Ward has cited the difficulties of building the transit hub among more than a dozen issues that have slowed rebuilding at the 16-acre site. Other problems include the behind-schedule dismantling of a condemned ground zero tower and the challenge of building several projects around a working city subway line.

The memorial to the 2001 terrorist attack will not open by its 10th anniversary, Ward said Monday.

Ward didn’t set a new schedule, but he said a committee of developers and agencies would set new “clear and achievable” timelines by September. He said plans to build five office towers, the $2 billion-plus transit hub, a Sept. 11 memorial and a performing arts center would be completed, although “the question is when and for how much.”

Gov. David Paterson said later Monday that the Port Authority “will come back and alert us if they feel that perhaps the project is planned beyond our ability to perform.”

Under the most current estimates, the memorial would have been first to open on the site in 2011. Other projects were scheduled to open by 2013, although the performing arts center never had a construction plan.

Mayor Michael Bloomberg, who chairs the foundation overseeing the Sept. 11 memorial, said Tuesday he had hoped the memorial could open sooner. Bloomberg spearheaded its fundraising, while the Port Authority is in charge of building it.

“I’ve pushed the Port Authority as much as I can,” the mayor said. “I’m not so sure they aren’t doing a good job. I think it’s easy to go and criticize them. I’m just pointing out that they set the priorities.”

The report ordered by Paterson — the third governor to push for speedy development of a 16-acre site where a temporary train station is the only completed project in seven years — suggested that the earliest projections, just after the attacks for rebuilding ground zero, weren’t truthful.

Ward called the estimates offered during Gov. George Pataki’s administration, “emotional dates.”

Paterson promised that in the future, “we will tell the truth every step of the way” about the project.

Pataki once predicted that steel for the 1,776-foot Freedom Tower, the tallest skyscraper planned for the site, would be up by 2006. Steel has just risen above street level for the tower, most recently estimated to open in 2013.

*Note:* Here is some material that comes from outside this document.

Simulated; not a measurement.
{"formula": "Ag3P11", "space_group": "Cm", "property": "point defect", "of": {"defect": "C on P's site", "site": ["P", "4b", 0.3333, 0.2775, 0.2676]}, "method": {"name": "HSE06 supercell at one k-point, with the atoms held where r²SCAN left them after a search in PBEsol, and corrected for its size", "program": "VASP 6.6.1, with our DFT code for the band gap and the permittivities, and pydefect 0.10.1 for the correction"}, "notes": ["Only the nearest neighbours are listed, so longer bonds may be left out.", "A shallow level's depth isn't the hybrid's own, since the model takes its mass and permittivity from the study in r²SCAN."], "values": {"host_band_gap_eV": 1.45, "stable_charges": [0, -1], "transition_levels": [{"charges": "0/-1", "above_valence_band_eV": 0.04, "below_conduction_band_eV": 1.4, "kind": "shallow acceptor"}]}, "structure": {"cell": {"a": 13.049, "b": 7.587, "c": 6.637, "beta": 118.92}, "sites": [["Ag", "2a", 0, 0, 0], ["Ag", "2a", 0.2921, 0, 0.0269], ["Ag", "2a", 0.589, 0, 0.7982], ["P", "2a", 0.0832, 0, 0.7245], ["P", "2a", 0.4917, 0, 0.0485], ["P", "2a", 0.8104, 0, 0.0399], ["P", "4b", 0.0209, 0.2443, 0.5272], ["P", "4b", 0.0802, 0.2713, 0.2622], ["P", "4b", 0.2627, 0.3507, 0.498], ["P", "4b", 0.3333, 0.2775, 0.2676]], "relaxed_in": "r²SCAN", "starting_structure": "a measured one from the Crystallography Open Database"}, "ground_state": {"method": "r²SCAN", "program": "our DFT code", "energy_above_hull_meV_per_atom": 0, "magnetic_order": "none"}, "notes_on_the_results": {"notes": ["Charges from +1 to −1 were calculated, in a supercell of 56 atoms whose images lie 10.1 Å apart. There, at one mean-value k-point, away from Γ, VASP relaxed ten defect structures with PBEsol, and then, with r²SCAN, the best at each charge that the defect held. A relaxation stops, often at its first step in the second functional, once it is predicted to gain under 4 meV more in the first or 8 meV in the second, and that gain is counted. One that runs out of steps may have up to 50 meV left. The size correction (after Kumagai and Oba) uses a static permittivity of 10.5 to 11.4 by axis. Of three sites it is on the one that is lowest at a charge of −1, by 0.63 and 0.68 eV in PBEsol. Its other charges were started only there, and on another site its levels may differ. Of the seven sites that P has, only three were calculated.", "VASP then ran HSE06 on two of the defect's structures and on the perfect cell, with the atoms held. Those are the states that were stable in r²SCAN or might become so, and the hybrid hasn't tested any other charge. The valence-band top is the perfect cell's highest level, moved by r²SCAN's step from its k-point to the true top, and the gap of 1.4 eV is HSE06's by our DFT code.", "As the Fermi level rises through the gap, the defect's charge goes from 0 to −1. (0/−1) is shallow: no deeper state of its hole was found, and a hydrogen-like model with a calculated band mass of 0.38 free-electron masses binds it by roughly 0.042 eV. No positive state was found to be stable in the gap.", "Counting from the valence-band top, the study from r²SCAN's energies, in the same gap, has (0/−1) shallow, about 0.042 eV from the valence-band top by a hydrogen-like model.", "At a charge of −1, it has 3 P at 1.81 to 1.84 Å and 1 Ag at 2.38 Å, where P had 3 P at 2.19 to 2.22 Å and 1 Ag at 2.54 Å.", "The remaining notes are on the crystal's structure and ground state.", "At its size, the gap in r²SCAN is typically 20 to 40% too narrow, by our tests, and can be under half the real one."], "on_the_method": {"known_error": "Only two deep acceptors' levels were checked, which were 0.06 and 0.13 eV deeper than measured."}}, "run_times": {"this_property": ["Our DFT code, r²SCAN single point (14 atoms, 30 k-points): 5 s on 4 vCPUs (AMD EPYC).", "Our DFT code, HSE06 single point with band energies (14 atoms, 48 k-points, bands at 2 k-points): 5.2 min on 16 vCPUs (Intel Xeon).", "Our DFT code, r²SCAN single point with band energies (14 atoms, 75 k-points, bands at 4 k-points): 10 s on 4 vCPUs (AMD EPYC).", "Our DFT code, r²SCAN DFPT Γ-point phonons, permittivity and Born charges with their ground state (14 atoms, 75 k-points, further k-points of its own for the field's response): 99 s on 16 vCPUs (AMD EPYC).", "pydefect, finite-size charge corrections, 11 runs: 2 to 3 s each on 4 vCPUs (AMD EPYC), summing to 28 s.", "Its runs, timed or not, include those on the perfect crystal, and the semilocal search for the defect's structures."]}}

“Did we set aggressive timetables? Absolutely,” Pataki spokesman David Catalfamo said Monday, adding that they were based on engineers’ estimates. “All the same people who are there now were there then.”

___

Associated Press writer Deepti Hajela contributed to this report.

At first I could not make up my mind as to how I feel about this in terms of the design being changed. On one hand I think to myself that this hub needs to be constructed already. It is only a hub meant to connect riders to other available services. Since this is the case lets just build it already & move on.

However the other side of me thinks that what is the point of getting a world class design if it will never be used? It seems like a complete waste of time to get world renown architects to work on a design & in the end just piss on it & use something else. It seems to be a waste of time which is clearly not on the side of the people responsible for creating & finishing this project.

In the end I decided it would be best to build the most cost effective station. In all honesty this particular hub is not a necessity. The current World Trade Center hub is in pretty good shape & does not need a complete makeover from its current state to a world class architectural piece. I think Omar said it best when left this comment in response to the New York Times piece:

This is all money better spent on upgrading the existing, rapidly deteriorating, public transit network. WTC already has an adequate, modern, glass-’n-steel station. All of Lower Manhattan gleams and shines.

Have you SEEN Columbus Circle station? Or any of the other stations along the 1-2-3? They look more like survivors from some forgotten war than stops on some of the city’s most trafficked subway lines.

Before we erect a world-class monument to further highlight the remarkable gap in wealth and prestige separating the Financial District from parts North and South, perhaps we ought to reconsider our priorities in a City and State facing massive budget deficits, and a Country in economic free fall.

Oh by the way kiss the reopening of the Cortlandt St stations anytime soon goodbye!